But according to POLITICO healthcare reporter Paul Demko, Obamacare could play a more significant role in this year’s election than previously thought.
In a recent article, Demko notes that many people will see significant rate increases during the upcoming enrollment period, which begins November 1st. That’s just a week before voters go to the polls.

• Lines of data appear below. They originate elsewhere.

DFT-PBEsol gives Hf2N (P42/mnm) (biaxially strained by -2.4% in the (110) plane) a cell parameter a of 5.265 Å, a c of 3.144 Å, a density of 14.15 g/cm³, an average nearest-neighbor distance of 2.179 Å, a shortest N–X distance (X in the first shell) of 2.158 Å and a maximum first-shell N–neighbour separation r_max of 2.232 Å.
DFT-PBE predicts that AlIn2P3 (P3m1) (biaxially strained by +2% in the (11-20) plane) has a cell parameter a of 4.153 Å, a c of 10.27 Å, a density of 3.846 g/cm³, an average nearest-neighbor distance of 2.492 Å, a shortest In–X distance (X in the first shell) of 2.557 Å and a maximum first-shell In–neighbour separation r_max of 2.625 Å.
DFT-PBE gives cubic perovskite HfSrO3 (pressure: 3 GPa) a cell parameter a of 4.114 Å, a density of 7.490 g/cm³, an average nearest-neighbor distance of 2.228 Å, a shortest Hf–X distance (X in the first shell) of 2.057 Å, a maximum first-shell Hf–neighbour separation r_max of 2.057 Å and a change in cell volume of -1.754 %. When HfSrO3 (E2_1 (perovskite type), Pm-3m) at ambient pressure is measured, a = 4.08 Å. When HfSrO3 (orthorhombic perovskite, Pnma) at ambient pressure is measured, the density is 7.6 g/cm³.
PBE+D3(BJ) gives 1T-TiSe2 (pressure: 1.5 GPa) a cell parameter a of 3.454 Å, a c of 5.766 Å, a density of 5.736 g/cm³, an average nearest-neighbor distance of 2.531 Å, a shortest Ti–X distance (X in the first shell) of 2.531 Å and a maximum first-shell Ti–neighbour separation r_max of 2.531 Å. In experiments on TiSe2 (1T, P-3m1) at ambient pressure, a = 3.536, c = 6.021 Å (powder X-ray diffraction). In experiments on TiSe2 (hexagonal, P-3m1) at ambient pressure, the density is 5.26 g/cm³.
DFT-PBE predicts that Ni3PtSi4 (Pm) has a cell parameter a of 5.286 Å, a b-axis length of 3.425 Å, a c of 5.762 Å, a density of 7.697 g/cm³, an average nearest-neighbor distance of 2.322 Å and a conventional unit-cell parameter β of 90.21 °.
DFT (r2SCAN) predicts that Ti2ZrPb3O9 (Cmmm) (pressure: 1.5 GPa) has a cell parameter a of 5.663 Å, a b-axis length of 16.97 Å, a c of 4.026 Å, a density of 8.176 g/cm³, an average nearest-neighbor distance of 2.092 Å and a shortest Pb–X distance (X in the first shell) of 2.528 Å.
DFT (r2SCAN) gives Pb2Li7 (Cmmm) a cell parameter a of 10.03 Å, a b-axis length of 13.95 Å, a c of 4.759 Å, a density of 4.619 g/cm³, an average nearest-neighbor distance of 2.780 Å and a shortest Li–X distance (X in the first shell) of 2.719 Å. When Pb2Li7 (hexagonal, P321) is measured, the density is 4.53 g/cm³ (helium displacement densitometer).
PBE+U gives melilite-type V2CoK2O7 a cell parameter a of 8.578 Å and a c of 5.718 Å. When it is measured, a = 8.457, c = 5.573 Å (powder X-ray diffraction).
DFT-PBE gives GaCuS2 (P3m1) a cell parameter a of 3.817 Å, a c of 6.255 Å, a density of 4.154 g/cm³, an average nearest-neighbor distance of 2.287 Å, a shortest Cu–X distance (X in the first shell) of 2.288 Å and a maximum first-shell Cu–neighbour separation r_max of 2.361 Å. In experiments on GaCuS2 (gallite, I-42d), the density is 4.4 g/cm³.
DFT-PBE predicts that MnRhCd2 (Fm-3m) (at 6 GPa) has a cell parameter a of 6.394 Å, a density of 9.724 g/cm³, an average nearest-neighbor distance of 2.769 Å, a shortest Cd–X distance (X in the first shell) of 2.769 Å, a maximum first-shell Cd–neighbour separation r_max of 2.769 Å and a change in cell volume of -4.918 %.
DFT-PBE gives Ho9Cr4Pd (P63/mmc) a cell parameter a of 9.195 Å and a c of 9.250 Å.
DFT (r2SCAN) predicts that layered perovskite VSr2O4 (biaxially strained by +1.5% in the (110) plane) has a cell parameter a of 3.811 Å, a c of 12.92 Å, a density of 5.136 g/cm³, an average nearest-neighbor distance of 2.122 Å, a shortest V–X distance (X in the first shell) of 1.905 Å and a maximum first-shell V–neighbour separation r_max of 2.022 Å. Experimentally, unstrained VSr2O4 (I4/mmm) has a = 3.827, c = 12.548 Å (powder, 20 K, high-resolution synchrotron XRD).
DFT-PBE predicts that WTiO5 (I4mm) (pressure: 9 GPa) has a cell parameter a of 5.127 Å, a c of 8.793 Å, a density of 4.478 g/cm³ and an average nearest-neighbor distance of 1.825 Å.
DFT-PBE predicts that Zn5MgO6 (R3) (pressure: 6 GPa) has a cell parameter a of 5.608 Å, a c of 15.59 Å, a density of 5.245 g/cm³, an average nearest-neighbor distance of 1.965 Å, a shortest Zn–X distance (X in the first shell) of 1.970 Å and a maximum first-shell Zn–neighbour separation r_max of 1.990 Å.
DFT-PBEsol predicts that wurtzite ZnTe (P63mc) (+3% biaxial strain in the (0001) plane) has a cell parameter a of 4.409 Å, a c of 6.935 Å, a density of 5.489 g/cm³, an average nearest-neighbor distance of 2.642 Å, a shortest Te–X distance (X in the first shell) of 2.642 Å and a maximum first-shell Te–neighbour separation r_max of 2.676 Å. Experimentally, unstrained ZnTe (F-43m) has a density of 5.7 g/cm³ (300 K). Experimentally, unstrained ZnTe (wurtzite, P63mc) has a = 4.31, c = 7.09 Å (298 K).
PBE+D3(BJ) gives Sn2S2SeTe (P3m1) (biaxially strained by +2% in the (0001) plane) a cell parameter a of 3.866 Å, a c of 11.92 Å, a density of 5.467 g/cm³, an average nearest-neighbor distance of 2.723 Å, a shortest S–X distance (X in the first shell) of 2.641 Å and a maximum first-shell S–neighbour separation r_max of 2.651 Å.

Demko writes:
The last thing Democrats want to contend with just a week before the 2016 presidential election is an outcry over double-digit insurance hikes as millions of Americans begin signing up for Obamacare.
But that looks increasingly likely as health plans socked by Obamacare losses look to regain their financial footing by raising rates.
Demko tells Detroit Today host Stephen Henderson that plenty of people have benefitted in some way from the ACA. But he says he’s not sure that will make a difference in the outcome of the election.
“Twenty million people have gained coverage under Obamacare, but that’s still a rather small segment of the entire population,” he says. “For most Americans, this law has not directly impacted them.”
Polling data suggests that the law is still broadly unpopular, says Demko, “but if you unpack sort of the individual aspects of the law, like allowing kids to stay on their parents’ plans until age 26 and other provisions, they are generally pretty popular. So there’s a little bit of a disconnect in the electorate in terms of how they feel about the Affordable Care Act.”